This article sums things up pretty well
http://www.wired.com/2014/06/net_neutrality_missing/
Couple of key takes from it.
This article sums things up pretty well
http://www.wired.com/2014/06/net_neutrality_missing/
Couple of key takes from it.
Even Tim Wu, the man who coined the term net neutrality, will tell you that the fast lane idea isn’t what it seems. “The fast lane is not a literal truth,” he says. “But it’s a sense that you should have a fair shot.” On the modern internet, as Wu indicates, the real issue is that such a small number of internet service providers now control the pipes that reach out to U.S. consumers—and that number is getting even smaller, with Comcast looking to acquire Time Warner, one of its biggest rivals. The real issue is that the Comcasts and Verizons are becoming too big and too powerful. Because every web company has no choice but to go through these ISPs, the Comcasts and the Verizons may eventually have too much freedom to decide how much companies must pay for fast speeds.
For Ammori and others, this seems like a shake-down that lets the service providers get paid at at both ends—by their home subscribers and by the web companies that deliver stuff to these subscribers. Ammori worries that the ISPs will start throwing their weight around unfairly. “We don’t want AT&T and others to impose a tax and to treat those who pay a tax better than others,” he says. The strange thing is that even some of the biggest “net neutrality” advocates downplay the importance of these peering deals, saying they have nothing to do with net neutrality. But this is largely an argument of semantics. The point is that, whatever terms you use to describe it, the situation could lead to an unfair playing field.

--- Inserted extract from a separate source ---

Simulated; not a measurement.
{"formula": "GdCu3Mn4O12", "space_group": "Im-3", "property": "relaxed structure and formation energy", "method": {"name": "r²SCAN+U (U = 3 eV on Cu and 1.7 eV on Mn)", "program": "dft", "known_error": "On oxides, oxysalts and halides of mono- and divalent Cu in our tests, each left out of the fit of its elements' energies, it missed measured formation enthalpies by 0.02 eV per atom on average. Its competing phases and elements may have used any of our builds. Put on one zero, their energies agreed within 0.13 meV per atom in nine of ten, but about one magnetic run in fifty ended in another state."}, "notes": ["A learned potential took the relaxation's first steps, and DFT finished it. No distortion of lower symmetry was looked for, except any that an order of spins or orbitals brings, so the crystal may be unstable against one.", "The hull is built from a list of measured and predicted phases of these elements, in the same method. Most of those were relaxed by a learned potential and then loosely by DFT, which in a few left the potential's cell as it was.", "The energies of the metals with a U, and of O₂, F₂ and Cl₂, each have a shift that is fitted to measured formation enthalpies.", "The states at the Fermi level are averaged over about 0.1 eV.", "The formation energy is relative to ferromagnetic hcp Gd, Cu's fitted energy, Mn's fitted energy and O₂'s fitted energy.", "Our list of phases has no other structure of this formula, so none was compared.", "r²SCAN+U can choose the wrong magnetic order, or give one to a crystal that really has none."], "caution": "Some of these results are doubtful; see the notes after them.", "values": {"formation_energy_eV_per_atom": -1.849, "energy_above_hull_meV_per_atom": 0, "band_gap_eV": 0.0, "states_at_fermi_level_per_eV_per_atom": 0.14, "unenhanced_sommerfeld_coefficient_mJ_per_K2_per_mol_of_atoms": 0.34, "density_g_per_cm3": 6.56, "volume_Å3_per_atom": 9.62, "magnetic_order": "ferrimagnetic", "kind_of_order_is_decided_in_this_method": false, "net_moment_μB_per_formula_unit": 3.0, "dimensions_of_bonding": 3, "is_polar": false, "nearest_neighbours_Å": {"Mn–O": 1.92, "Cu–O": 1.96, "Gd–O": 2.53}, "neighbours": {"Gd": "12 O at 2.53 Å [GdO₁₂ icosahedron]", "Cu": "8 O (4 at 1.96 and 4 at 2.75 Å) [CuO₄ square, angles 83 to 97°; 4 more O at 3.19 Å]", "Mn": "6 O at 1.92 Å [MnO₆ octahedron]", "O": "2 Mn at 1.92 Å, 2 Cu at 1.96 and 2.75 Å and 1 Gd at 2.53 Å"}, "shortest_distances_of_other_pairs_Å": {"Gd–Mn": 3.15, "Cu–Mn": 3.15, "Gd–Cu": 3.64, "Cu–Cu": 3.64, "Mn–Mn": 3.64}, "lowest_mixture_of_other_formulas": [{"formula": "GdMn2O5", "space_group": "Pbam", "share_of_atoms": 0.4, "formation_energy_eV_per_atom": -2.637, "structure_is_from": "the Materials Project"}, {"formula": "CuO", "space_group": "C2/c", "share_of_atoms": 0.3, "formation_energy_eV_per_atom": -0.813, "structure_is_from": "the Materials Project"}, {"formula": "MnO2", "space_group": "P4_2/mnm", "share_of_atoms": 0.3, "formation_energy_eV_per_atom": -1.836, "structure_is_from": "the Materials Project"}], "energy_above_that_mixture_meV_per_atom": 0}, "structure": {"cell": {"a": 7.273}, "sites": [["Gd", "2a", 0, 0, 0], ["Cu", "6b", 0, 0.5, 0.5], ["Mn", "8c", 0.25, 0.25, 0.25], ["O", "24g", 0, 0.1793, 0.2986]], "relaxed_in": "r²SCAN+U (U = 3 eV on Cu and 1.7 eV on Mn)", "before_relaxation": {"source": "a calculated one from the Materials Project", "space_group": "Im-3", "cell": {"a": 7.428}, "sites": [["Gd", "2a", 0, 0, 0], ["Cu", "6b", 0, 0.5, 0.5], ["Mn", "8c", 0.25, 0.25, 0.25], ["O", "24g", 0, 0.1671, 0.3045]]}}, "notes_on_the_results": {"notes": ["Through its 12 O, Gd shares faces with 8 Mn, edges with 6 Cu, and corners with 12 Cu. Through its 8 O, Cu shares edges with 2 Gd, 4 Cu and 8 Mn, and corners with 4 Gd. Through its 6 O, Mn shares faces with 2 Gd, edges with 6 Cu, and corners with 6 Mn (Mn–O–Mn 142°).", "The relaxed crystal is itself among the listed phases, one from the Materials Project, and the Materials Project or the COD lists a sample in its space group.", "The magnetic order is undecided, since the lowest states are too close to rank with confidence.", "The Mn ions lie on a symmetry axis and, by a rough count from the net moment, may have their d level partly filled, and no run started from a Jahn–Teller distortion that alternates from ion to ion. So r²SCAN+U could have missed a gap that needs such a distortion, or an order of the orbitals or charges.", "Occupations of the d shells' natural orbitals, out of 1 for each spin, with U = 3 eV on Cu and 1.7 eV on Mn: Cu, majority 1.00 × 3, 0.99 × 2 and minority 1.00, 0.99 × 2, 0.98, 0.37; Mn, majority 0.99 × 3, 0.57 × 2 and minority 0.27 × 2, 0.13, 0.11 × 2.", "The electrons with a U may settle in several states, and this is the lowest that a search found in this cell.", "Its Fermi level lies about 0.6 eV above a gap of about 0.4 eV, with 1 electron between them for every 20 atoms.", "The crystal comes out as a metal with its U, which suits insulators: a U favours moments, and an order of charges or orbitals that would open a gap can be missed."]}, "run_times": {"relaxation_and_ground_state": ["r²SCAN+U single point, 16 runs (20 atoms, spin-polarised): from 8 s (3×3×3 k-mesh, light settings) to 25 s (4×4×4 k-mesh) on 4 vCPUs (AMD EPYC), summing to 4.5 min.", "r²SCAN+U single point, 23 runs (spin-polarised): from 13 s (20 atoms, 6×6×6 k-mesh, light settings) to 47 s (40 atoms, 108 k-points, light settings) on 16 vCPUs, summing to 8.1 min.", "r²SCAN+U search for the lowest filling of the orbitals, 2 runs (20 atoms, 3×3×3 k-mesh, spin-polarised, light settings): 23 to 60 s each on 4 vCPUs (AMD EPYC).", "r²SCAN+U relaxation, 2 runs (20 atoms, 6×6×6 k-mesh, spin-polarised, 5 steps): 17 to 22 s each on 16 vCPUs (AMD EPYC).", "r²SCAN+U single point with band energies, 3 runs (20 atoms, 8×8×8 k-mesh, spin-polarised): from 11 s (bands at 14 k-points) to 22 s (bands at 90 k-points) on 16 vCPUs (AMD EPYC), summing to 48 s.", "Together these used 2.9 vCPU-hours."]}}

One way to prevent this is through greater competition among ISPs. If consumers and web companies have many ISPs to choose from, no one ISP can control who gets what. Ammori doesn’t see more competition among ISPs as a panacea, but he thinks it would help. And another network activist, Seth Johnson, believes competition can change things, but that it will take government action to make that happen. “Competition and regulation are not at odds in every case. Particularly in telecom,” he says. In any event, competition is a bigger issue than net neutrality. The internet has evolved, but the debate must evolve along with it.

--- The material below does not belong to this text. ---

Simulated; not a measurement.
{"formula": "Sm2Ti2O5S2", "space_group": "I4/mmm", "property": "relaxed structure and ground state", "method": {"name": "vdW-DF-cx", "program": "VASP 6.6.1", "in_general": "The crystal is relaxed with density functional theory in VASP, a plane-wave PAW code, using vdW-DF-cx, a nonlocal van der Waals functional, with spin. DFT starts from a learned potential's guess (PET-MAD or PET-OMat) where that lies near the starting structure, and from the starting structure too where the guess goes far. A few collinear magnetic orders are tried wherever a moment survives, and the relaxation keeps the starting symmetry unless such an order lowers it. All this is at 0 K, for perfectly ordered crystals, without zero-point energy, spin–orbit coupling or a Hubbard U. VASP gives the energies, forces and stresses, and our own optimiser moves the atoms and the cell, with the stress corrected for the finite cutoff.", "caveats": ["Sm's empty 4f level may really lie below the conduction band, and narrow the gap.", "Holding 4f in the core can leave false steps in formation energy against La and Lu, which keep it in the valence. We haven't measured them in vdW-DF-cx. A frozen 4f shell overstates the lanthanides' contraction. In our r²SCAN tests against measured cells, insulators' volumes were typically 2% too large with Pr or Nd and 1 to 2% too small with Dy to Tm, against 0.5% too large with Y, La or Lu.", "Our PAW files hold the 4f electrons of Sm in the core, as those of a trivalent ion, so its 4f moments and levels are left out unless a method treats that shell by name."]}, "notes": ["Sm is calculated as trivalent, with its 4f electrons held in the core, so their moment and levels are left out."], "values": {"volume_Å3_per_atom": 15.11, "density_g_per_cm3": 5.4, "formation_energy_eV_per_atom": -3.034, "band_gap_eV": 0.78, "least_direct_gap_eV": 0.78, "magnetic_order_without_4f_moments": "none"}, "structure": {"cell": {"a": 3.809, "c": 22.921}, "sites": [["Sm", "4e", 0, 0, 0.3335], ["Ti", "4e", 0, 0, 0.0785], ["O", "2a", 0, 0, 0], ["O", "8g", 0, 0.5, 0.098], ["S", "4e", 0, 0, 0.2047]], "relaxed_in": "vdW-DF-cx", "starting_structure": "a measured one from the Crystallography Open Database", "before_relaxation": {"space_group": "I4/mmm", "cell": {"a": 3.819, "c": 22.964}, "sites": [["Sm", "4e", 0, 0, 0.3338], ["Ti", "4e", 0, 0, 0.0781], ["O", "2a", 0, 0, 0], ["O", "8g", 0, 0.5, 0.0975], ["S", "4e", 0, 0, 0.2037]]}}, "measured": ["Measured at an unlisted temperature: a = 3.819 Å and c = 22.964 Å (C. R. Acad. Sci. Paris, T. 1, Serie II 2, 93, 1999; COD 1009075). The relaxed volume is 0.7% smaller. In the measured cell, the relaxed fractional coordinates put every atom within 0.03 Å of its measured place."], "notes_on_the_results": {"notes": ["Relaxed Sm₂Ti₂O₅S₂: space group I4/mmm, 11 atoms in the primitive cell, 15.11 Å³ per atom, 5.40 g/cm³", "Neighbours: Sm has 4 O at 2.47 Å and 5 S (4 at 2.83 and 1 at 2.95 Å). Ti has 5 O (1 at 1.80 and 4 at 1.96 Å) and 1 S at 2.89 Å [TiO₅S octahedron, uneven bonds, angles 77 to 103°]. O1 has 2 Ti at 1.80 Å (180° apart). O2 has 2 Ti at 1.96 Å (154° apart) and 2 Sm at 2.47 Å. S has 5 Sm (4 at 2.83 and 1 at 2.95 Å) and 1 Ti at 2.89 Å. The shortest Sm–Ti distance is 3.36 Å, Ti–Ti 3.60 Å and Sm–Sm 3.81 Å.", "Formation energy: −3.034 eV per atom, from rhombohedral Sm (space group R-3m), ω-Ti (space group P6/mmm; vdW-DF-cx puts this form 14 meV per atom lower than hcp Ti), O₂ molecules and orthorhombic S₈ (space group Fddd).", "Holding 4f in the core can leave false steps in formation energy against La and Lu, which keep it in the valence. We haven't measured them in vdW-DF-cx. A frozen 4f shell overstates the lanthanides' contraction. In our r²SCAN tests against measured cells, insulators' volumes were typically 2% too large with Pr or Nd and 1 to 2% too small with Dy to Tm, against 0.5% too large with Y, La or Lu. Sm's empty 4f level may really lie below the conduction band, and narrow the gap.", "Magnetism: no moments survive from a start with parallel spins. Sm's 4f moment is left out, since its 4f electrons are held in the core.", "Band gap (vdW-DF-cx): 0.78 eV, direct, at Γ. The valence bands are as high at the zone-boundary point k = (0, 0, 1), to within 0.01 eV. Here k is in the reciprocal axes of the conventional cell."]}, "run_times": {"this_calculation": ["VASP, vdW-DF-cx single point, 3 runs (11 atoms): from 43 s (25 k-points, spin-polarised, light settings) to 75 s (200 k-points) on 16 vCPUs, summing to 3.0 min.", "The learned potential PET-OMat, finite-difference Hessian to precondition DFT's relaxation (11 atoms): 11 s on 4 vCPUs (AMD EPYC).", "VASP, vdW-DF-cx relaxation (11 atoms, 72 k-points, 3 steps): 1.8 min on 16 vCPUs (Intel Xeon).", "VASP, vdW-DF-cx single point with band energies (11 atoms, 128 k-points, bands at 103 k-points): 1.9 min on 16 vCPUs (Intel Xeon).", "Together these used 1.8 vCPU-hours."]}}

If Comcast’s last-mile of cable connection was available to all competitors under the same terms that gave dial-up service providers access to all copper telephone networks back in the 1990s, we would have more ISPs in more geographical areas. Consumers could simply switch providers whenever Netflix or YouTube started to get choppy. And that would give Netflix and YouTube more leverage in their deals with the ISPs. At the moment, this option—where ISPs are treated as “common carriers”—is on the table, but it seems like a remote possibility. Maybe it shouldn’t be. Instead of railing against fast lanes, we should be pushing Washington to explore ideas like this that could actually promote competition among ISPs. “In the present situation,” Johnson says, “the debate is misdirected.”